Sometimes tests can take too long to run when using the full UI especially when you are just repeating things you have already tested but need the data in all the rest of the sections.  To resolve this problem, we use our knowledge of databases to set up the test data before running Selenium.  Examples of scripts that we write include.

  • SQL scripts can put in the balance of information in larger sections where you need all the data.
  • SQL scripts can help to offset system integration by providing an option to upload data from previous tests to be able to run this one.  Instead of having to run the tests all over again from the beginning to get back to that point.
  • SQL scripts can in a QA test location clean up information that will allow you to run the tests again without interference from other data.  Example: If the QA test location uses a copy of the production database you might need to remove all time entry that is currently in process to make sure your tests run.
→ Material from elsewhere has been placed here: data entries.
First-principles data

- orthorhombic ScAuAl$_{2}$ (Cmcm, #63): r2SCAN meta-GGA resistivity times mean free path along worst axis 29.4 ×10⁻¹⁶ Ω m²
- orthorhombic SrZn$_{4}$Si$_{2}$ (Cmmm, #65): r2SCAN meta-GGA elastic constant (C11) 154 GPa, elastic constant (C12) 49.9 GPa, elastic constant (C13) 21.6 GPa, elastic constant (C22) 129 GPa, elastic constant (C23) 41.5 GPa, elastic constant (C33) 151 GPa
- orthorhombic CsCdRhF$_{6}$ (Imma, #74): r2SCAN meta-GGA mean Bader charge (Cs) 0.95 e, mean Bader charge (Cd) 1.52 e, mean Bader charge (Rh) 1.69 e, mean Bader charge (F) -0.69 e
- rhombohedral ordered Y$_{2}$Mg$_{0.5}$Zn$_{0.5}$Ru (R$\bar{3}$m, #166): r2SCAN meta-GGA plasma frequency 4.03 eV, rms Fermi velocity 4.95 ×10⁵ m/s, resistivity times mean free path 15.3 ×10⁻¹⁶ Ω m², lowest plasma frequency 3.87 eV, highest plasma frequency 4.10 eV, resistivity times mean free path along best axis 14.7 ×10⁻¹⁶ Ω m²
- tetragonal AgZnPO$_{4}$ (silver zinc phosphate) (I$\bar{4}$, #82): r2SCAN meta-GGA elastic constant (C11) 109 GPa, elastic constant (C12) 66.2 GPa, elastic constant (C13) 74.1 GPa, elastic constant (C33) 89.6 GPa, elastic constant (C44) 19.8 GPa, elastic constant (C66) 19.8 GPa
- orthorhombic Pa$_{2}$BeB$_{10}$ (Pbam, #55): r2SCAN meta-GGA mean interband ε2 from 800 to 2500 nm 29
- GdYBr6 (C2): r²SCAN+rVV10 hole mass (normal to the ab plane) 0.69 m_e, hole mass (along a) 3.2 m_e, hole mass (along b) 4.8 m_e
- PdAuGa4 (P4/mmm): r2SCAN meta-GGA reflectance (450 nm) 65 %, reflectance (550 nm) 56 %, reflectance (633 nm) 66 %, reflectance (650 nm) 69 %
- triclinic PtCu$_{7}$Zn$_{4}$ (P$\bar{1}$, #2): r2SCAN meta-GGA mean Bader charge (Pt) -0.83 e, mean Bader charge (Cu) 0.00 e, mean Bader charge (Zn) 0.21 e
- triclinic C$_{10}$H$_{20}$O$_{2}$Si (P$\bar{1}$, #2): r²SCAN+rVV10 electrons per atom (filled shells, O 2p) 5.1, band centre from the valence band top (filled shells, O 2p) -3.59 eV
- SrCrThN4 (P21/m): HSE06 hybrid DFT calculated least direct gap 2.94 eV, calculated band gap with spin-orbit coupling 2.69 eV, calculated least direct gap with spin-orbit coupling 2.92 eV
- rhombohedral Li$_{3}$TaSeS$_{3}$ (R3m, #160): r²SCAN+rVV10 quadrupole coupling size (Ta) 167 MHz, highest NQR line (Ta) 35.8 MHz, field gradient Vzz (Se) -2.66 ×10²¹ V/m², field gradient's asymmetry (Se) 0.00, field gradient Vzz (S) -1.65 ×10²¹ V/m², field gradient's asymmetry (S) 0.04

Calculated properties

| formula | system | theory | remark | ⟨φ⟩_2 − ⟨φ⟩_1 (layer averages of the electrostatic potential at the atoms, numbered from the lowest layer) [mV] | ⟨φ⟩_3 − ⟨φ⟩_2 (layer averages of the electrostatic potential at the atoms, numbered from the lowest layer) [mV] | ⟨φ⟩_4 − ⟨φ⟩_3 (layer averages of the electrostatic potential at the atoms, numbered from the lowest layer) [mV] |
|---|---|---|---|---|---|---|
| a 4-layer stack of WSe2 in AbA BcB CaC AcA stacking | sites lettered from the bottom, anions in capitals | HSE06 on r²SCAN+rVV10 geometries | not checked against measurements | -37.3 | -45.3 | -8.1 |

Simulation summary

DFT (PBEsol) gives Bi3 Sb1 Se3 Te3 in Cm, no. 8 a volume of 30.2 Å³ per atom.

Simulation summary

At the HSE06 level, Cs2Cu2SSe(010) (No. 38) (slab thickness = 8.0 Å) shows a calculated smallest direct gap of 1.285 eV.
Calculated properties

RPBE//rev-vdW-DF2 run on CH adsorbed on Ni-terminated δ-Ni2Si(100) (axes b < a < c) (remark: the same calculation in rev-vdW-DF2 missed its lab check) finished: formation energy (against CH4(g) and H2(g)) = 1.99 eV
DFT-PBEsol run on Σ27 (115)[1-10] symmetric tilt grain boundary in L12 Al3Sc (remark: not checked against measurements) finished: work of separation = 2.37 J/m²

DFT results

At the r2SCAN+rVV10 level, Mo2VSe2Te4 (space group P3m1, no. 156) ((0001) biaxial strain, ε = -1%) shows a lattice parameter a of 3.447 angstrom, a c of 21.36 angstrom, a crystal density of 6.882 g cm⁻³, a mean distance to the closest neighbouring atom of 2.647 angstrom, a d_min(Mo–first shell) of 2.707 angstrom and a maximum first-shell Mo–neighbour separation r_max of 2.709 angstrom.
According to r²SCAN, In5Al3N4Sb4 (space group R3m, no. 160) has a crystal density of 5.905 g cm⁻³, a mean distance to the closest neighbouring atom of 2.337 angstrom, a lattice parameter a of 3.422 angstrom, a c of 99.66 angstrom and a mean N-site bond distance (CN = 4) of 2.093 angstrom.
According to HSEsol+SOC, La3RhS2 (space group I4/mmm, no. 139) has a calculated Eg of 0.00 eV.
At the r2SCAN+D3(BJ) level, ordered SnS1.5Se0.5 (space group Pm, no. 6) shows an atomic volume of 24.1 Å3/atom.
At the PBEsol level, YGG (Y3Ga5O12) shows a frequency of the lowest Γ-point optical mode (negative values denote imaginary frequencies) of 101.9 1/cm.
According to mBEEF, Hf6NiGa2 (space group P-62m, no. 189) has a density of states N(E) averaged over approximately EF ± 0.2 eV of 1.015 states/eV per atom.
According to GAM, SrMnSn (space group P4/nmm, no. 129) has an atomic volume of 29.7 Å3/atom. In the lab, it shows a volume of 27.89 Å³/atom (diffraction).
According to rev-vdW-DF2, CoTeBr (space group P3m1) (on the lattice of RhTeBr) has a C33 of 13.51 GPa, a C44 of 7.10 GPa and a Hill-averaged Poisson ratio of 0.208.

First-principles data

crystal & symmetry & theory & result \\
\hline
U$_2$O$_2$IBr & No. 99 & r2SCAN+rVV10 & energy separation to the next valence band of the same spin 0.02 eV \\
BaCaCuO3 & C2/m & r²SCAN & energy separation to the next valence band of the same spin 0.00 eV \\
Ba$_6$Bi$_4$O & No. 128 & r2SCAN+rVV10 & energy separation to the next valence band of the same spin 0.00 eV \\
Cs2Hg2MnCl4 & I4/mmm & r2SCAN+rVV10 & energy separation to the next valence band of the same spin 0.12 eV \\
Rb$_2$KMn$_3$Br$_9$ & No. 166 & r2SCAN+U+rVV10 & energy separation to the next valence band of the same spin 0.00 eV \\
CrTa3(PO4)6 & R3 & r2SCAN+U & energy separation to the next valence band of the same spin 0.00 eV; separation of the valence-band edges of the two spin channels 0.83 eV \\
ZnCrP2O7 & P-1 & r2SCAN+U & energy separation to the next valence band of the same spin 0.55 eV \\
Cs$_2$Rb$_2$PtO$_4$ & No. 12 & r²SCAN & energy separation to the next valence band of the same spin 0.20 eV \\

Computed values

We ran PBEsol on Ge2Bi2Se5 (Cm) and found that its hole mass (harmonic mean over directions) is 0.258 m_e. We ran rVV10 on trigonal Sc<sub>2</sub>Ge<sub>2</sub>Se<sub>3</sub>S<sub>2</sub> (P-3m1, trigonal) and found that its hole mass (harmonic mean over directions) is 0.667 m_e, its shear modulus (Hill average) is 24.12 GPa, its Young's modulus (Hill average) is 61.26 GPa, its elastic constant C11 is 99.30 GPa, its elastic constant C12 is 29.08 GPa and its elastic constant C13 is 22.41 GPa. We ran PBE+D3(BJ) on a sheet of 1T-HfS2 (P-3m1) (1 layer) and found that its hole mass (harmonic mean over directions) is 0.254 m_e. When orthorhombic MgZnGe<sub>4</sub>O<sub>10</sub> (Amm2, orthorhombic) is calculated with r2SCAN (remark: doubtful), the hole mass (harmonic mean over directions) is 1.694 m_e.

Running automated tests using Jenkins is possible if the Selenium tests are exported as jUnit4 test cases.   The tests can be set up in Jenkins and run  the tests against the code that has not been pushed out anywhere.  Or run at a time that is convenient for your system.

Automated UI testing can be a powerful tool in the toolkit. It can quickly run through tests that were originally run against the UI and give your team a “sanity check” on the application.  However, it is not a “silver bullet” for finding all user experience or UI problems.  Also, like all tests, automated UI tests must be updated as the software it tests is changed.  This update process can affect the velocity of your team as they work through changes and enhancements.  But the cost of not testing can be significant in terms of bugs found after release, data quality issues, and other problems.  Since we believe that testing is better than not testing, the teams at Kettle River have included it in our toolbox of best practices to help keep our software boring.